Problem details:
In the entries below, find the string "interstitial" and return each line holding it.
BEGIN Record excerpts
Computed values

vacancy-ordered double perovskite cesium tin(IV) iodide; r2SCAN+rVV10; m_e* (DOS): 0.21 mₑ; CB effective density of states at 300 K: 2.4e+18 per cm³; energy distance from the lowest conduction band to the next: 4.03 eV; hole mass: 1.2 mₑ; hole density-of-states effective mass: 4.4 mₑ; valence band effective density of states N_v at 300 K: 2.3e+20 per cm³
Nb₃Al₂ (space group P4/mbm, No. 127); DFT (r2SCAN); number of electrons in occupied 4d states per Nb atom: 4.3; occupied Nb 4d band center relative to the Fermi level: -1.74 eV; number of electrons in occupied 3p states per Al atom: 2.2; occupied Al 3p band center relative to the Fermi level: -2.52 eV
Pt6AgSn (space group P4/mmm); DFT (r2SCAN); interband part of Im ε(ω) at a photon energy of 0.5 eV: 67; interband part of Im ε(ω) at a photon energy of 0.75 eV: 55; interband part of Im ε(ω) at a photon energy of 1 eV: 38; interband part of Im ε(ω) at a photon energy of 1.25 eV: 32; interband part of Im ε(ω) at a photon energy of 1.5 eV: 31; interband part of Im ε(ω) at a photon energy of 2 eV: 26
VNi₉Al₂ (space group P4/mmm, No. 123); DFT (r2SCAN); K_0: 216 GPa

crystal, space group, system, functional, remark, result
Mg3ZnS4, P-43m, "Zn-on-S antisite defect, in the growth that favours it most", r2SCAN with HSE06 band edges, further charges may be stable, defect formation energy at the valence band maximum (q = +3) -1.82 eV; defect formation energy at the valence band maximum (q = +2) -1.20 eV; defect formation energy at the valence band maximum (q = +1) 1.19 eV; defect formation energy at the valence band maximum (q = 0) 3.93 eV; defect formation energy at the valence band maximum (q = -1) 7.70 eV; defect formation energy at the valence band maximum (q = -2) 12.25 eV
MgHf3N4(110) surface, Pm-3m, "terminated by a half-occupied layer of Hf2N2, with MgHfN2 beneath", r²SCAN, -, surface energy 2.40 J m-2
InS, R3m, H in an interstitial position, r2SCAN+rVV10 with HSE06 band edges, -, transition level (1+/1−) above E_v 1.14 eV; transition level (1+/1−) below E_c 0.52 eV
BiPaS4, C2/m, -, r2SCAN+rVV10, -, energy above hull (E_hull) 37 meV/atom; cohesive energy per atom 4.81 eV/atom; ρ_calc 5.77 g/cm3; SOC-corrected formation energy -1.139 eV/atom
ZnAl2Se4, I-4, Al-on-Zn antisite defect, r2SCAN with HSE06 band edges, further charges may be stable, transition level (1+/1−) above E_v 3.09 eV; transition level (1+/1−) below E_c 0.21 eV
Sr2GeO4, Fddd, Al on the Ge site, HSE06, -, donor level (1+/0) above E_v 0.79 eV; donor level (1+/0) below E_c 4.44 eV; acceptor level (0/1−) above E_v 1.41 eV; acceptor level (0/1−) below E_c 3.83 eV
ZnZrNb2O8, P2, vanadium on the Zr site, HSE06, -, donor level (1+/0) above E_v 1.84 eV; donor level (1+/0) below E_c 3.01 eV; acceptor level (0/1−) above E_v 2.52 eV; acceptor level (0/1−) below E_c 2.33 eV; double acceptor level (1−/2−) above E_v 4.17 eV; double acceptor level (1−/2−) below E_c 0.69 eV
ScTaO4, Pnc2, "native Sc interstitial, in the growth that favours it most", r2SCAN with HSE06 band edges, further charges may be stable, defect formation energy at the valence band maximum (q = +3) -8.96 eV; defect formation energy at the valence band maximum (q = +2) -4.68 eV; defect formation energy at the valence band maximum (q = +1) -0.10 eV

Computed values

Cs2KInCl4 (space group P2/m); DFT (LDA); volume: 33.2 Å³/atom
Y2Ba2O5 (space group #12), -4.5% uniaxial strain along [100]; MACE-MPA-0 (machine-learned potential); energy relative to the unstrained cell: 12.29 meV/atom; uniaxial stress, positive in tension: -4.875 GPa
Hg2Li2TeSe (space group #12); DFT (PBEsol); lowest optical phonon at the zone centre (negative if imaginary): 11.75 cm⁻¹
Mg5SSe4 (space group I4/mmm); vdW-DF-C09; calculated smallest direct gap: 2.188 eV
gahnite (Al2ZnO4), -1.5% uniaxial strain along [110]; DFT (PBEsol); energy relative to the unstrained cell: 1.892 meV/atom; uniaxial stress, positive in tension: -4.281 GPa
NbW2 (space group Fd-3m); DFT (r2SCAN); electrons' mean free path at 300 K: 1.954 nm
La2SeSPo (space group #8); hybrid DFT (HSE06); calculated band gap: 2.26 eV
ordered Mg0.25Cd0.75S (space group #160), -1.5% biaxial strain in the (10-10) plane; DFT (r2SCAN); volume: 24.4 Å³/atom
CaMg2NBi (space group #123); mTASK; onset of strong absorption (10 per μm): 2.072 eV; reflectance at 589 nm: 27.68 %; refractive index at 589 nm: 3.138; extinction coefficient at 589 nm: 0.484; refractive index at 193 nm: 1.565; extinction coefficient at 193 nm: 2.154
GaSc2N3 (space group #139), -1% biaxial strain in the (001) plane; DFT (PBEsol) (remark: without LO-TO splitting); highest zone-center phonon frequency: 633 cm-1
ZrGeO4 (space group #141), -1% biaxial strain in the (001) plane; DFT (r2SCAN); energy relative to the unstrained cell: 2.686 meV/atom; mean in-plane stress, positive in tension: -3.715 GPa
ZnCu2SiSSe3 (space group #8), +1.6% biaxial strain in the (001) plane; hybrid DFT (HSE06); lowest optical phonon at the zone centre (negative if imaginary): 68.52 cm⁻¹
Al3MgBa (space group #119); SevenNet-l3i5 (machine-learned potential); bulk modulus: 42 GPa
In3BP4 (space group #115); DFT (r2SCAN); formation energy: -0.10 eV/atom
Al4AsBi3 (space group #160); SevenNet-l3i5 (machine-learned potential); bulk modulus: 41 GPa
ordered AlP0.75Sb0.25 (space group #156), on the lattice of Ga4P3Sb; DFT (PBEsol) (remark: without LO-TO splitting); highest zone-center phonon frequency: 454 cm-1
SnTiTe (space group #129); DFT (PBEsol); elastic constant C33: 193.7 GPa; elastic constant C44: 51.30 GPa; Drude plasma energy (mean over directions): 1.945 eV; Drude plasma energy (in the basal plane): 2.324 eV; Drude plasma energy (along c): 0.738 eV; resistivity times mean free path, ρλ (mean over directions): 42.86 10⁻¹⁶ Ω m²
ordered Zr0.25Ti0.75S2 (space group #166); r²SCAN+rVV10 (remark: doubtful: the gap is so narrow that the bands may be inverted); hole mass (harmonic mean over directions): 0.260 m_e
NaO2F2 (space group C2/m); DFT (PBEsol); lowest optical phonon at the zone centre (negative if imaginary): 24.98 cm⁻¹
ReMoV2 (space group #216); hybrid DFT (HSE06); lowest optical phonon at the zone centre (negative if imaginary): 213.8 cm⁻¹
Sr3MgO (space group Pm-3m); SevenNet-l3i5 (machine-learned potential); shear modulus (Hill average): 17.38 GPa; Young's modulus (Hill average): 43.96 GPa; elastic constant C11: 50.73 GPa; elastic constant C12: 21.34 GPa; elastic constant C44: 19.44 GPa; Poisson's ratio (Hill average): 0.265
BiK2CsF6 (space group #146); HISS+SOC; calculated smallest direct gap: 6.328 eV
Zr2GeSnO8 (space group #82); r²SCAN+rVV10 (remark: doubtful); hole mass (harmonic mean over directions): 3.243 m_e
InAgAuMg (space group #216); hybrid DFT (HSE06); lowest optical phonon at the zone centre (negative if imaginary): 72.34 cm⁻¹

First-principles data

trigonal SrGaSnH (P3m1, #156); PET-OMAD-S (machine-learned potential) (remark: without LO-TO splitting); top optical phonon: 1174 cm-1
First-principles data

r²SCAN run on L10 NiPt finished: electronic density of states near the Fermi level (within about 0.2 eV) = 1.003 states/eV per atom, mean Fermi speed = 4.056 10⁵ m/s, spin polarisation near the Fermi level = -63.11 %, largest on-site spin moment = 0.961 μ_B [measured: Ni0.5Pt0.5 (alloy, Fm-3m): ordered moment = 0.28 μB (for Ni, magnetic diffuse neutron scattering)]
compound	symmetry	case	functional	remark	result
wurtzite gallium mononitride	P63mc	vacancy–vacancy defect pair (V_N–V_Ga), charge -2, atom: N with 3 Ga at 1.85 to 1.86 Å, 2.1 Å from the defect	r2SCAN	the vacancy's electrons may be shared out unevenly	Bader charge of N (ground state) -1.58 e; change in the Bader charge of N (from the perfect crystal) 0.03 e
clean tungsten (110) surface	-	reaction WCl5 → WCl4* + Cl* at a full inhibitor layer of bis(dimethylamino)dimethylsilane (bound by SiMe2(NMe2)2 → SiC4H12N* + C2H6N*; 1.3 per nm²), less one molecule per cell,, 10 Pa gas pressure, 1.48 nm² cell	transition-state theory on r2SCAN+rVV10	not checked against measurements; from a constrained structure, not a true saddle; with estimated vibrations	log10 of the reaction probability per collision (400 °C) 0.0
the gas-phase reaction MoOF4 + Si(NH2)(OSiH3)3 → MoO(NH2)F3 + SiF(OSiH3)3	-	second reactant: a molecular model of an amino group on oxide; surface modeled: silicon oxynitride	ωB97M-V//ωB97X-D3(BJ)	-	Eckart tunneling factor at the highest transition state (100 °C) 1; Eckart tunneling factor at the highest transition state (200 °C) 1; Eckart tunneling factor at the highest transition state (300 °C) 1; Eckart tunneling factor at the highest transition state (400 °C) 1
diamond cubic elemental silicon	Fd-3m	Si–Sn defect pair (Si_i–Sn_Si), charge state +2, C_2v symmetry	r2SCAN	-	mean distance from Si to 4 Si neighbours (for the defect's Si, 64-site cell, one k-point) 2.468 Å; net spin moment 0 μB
END Record excerpts
Output of the task:
InS, R3m, H in an interstitial position, r2SCAN+rVV10 with HSE06 band edges, -, transition level (1+/1−) above E_v 1.14 eV; transition level (1+/1−) below E_c 0.52 eV
ScTaO4, Pnc2, "native Sc interstitial, in the growth that favours it most", r2SCAN with HSE06 band edges, further charges may be stable, defect formation energy at the valence band maximum (q = +3) -8.96 eV; defect formation energy at the valence band maximum (q = +2) -4.68 eV; defect formation energy at the valence band maximum (q = +1) -0.10 eV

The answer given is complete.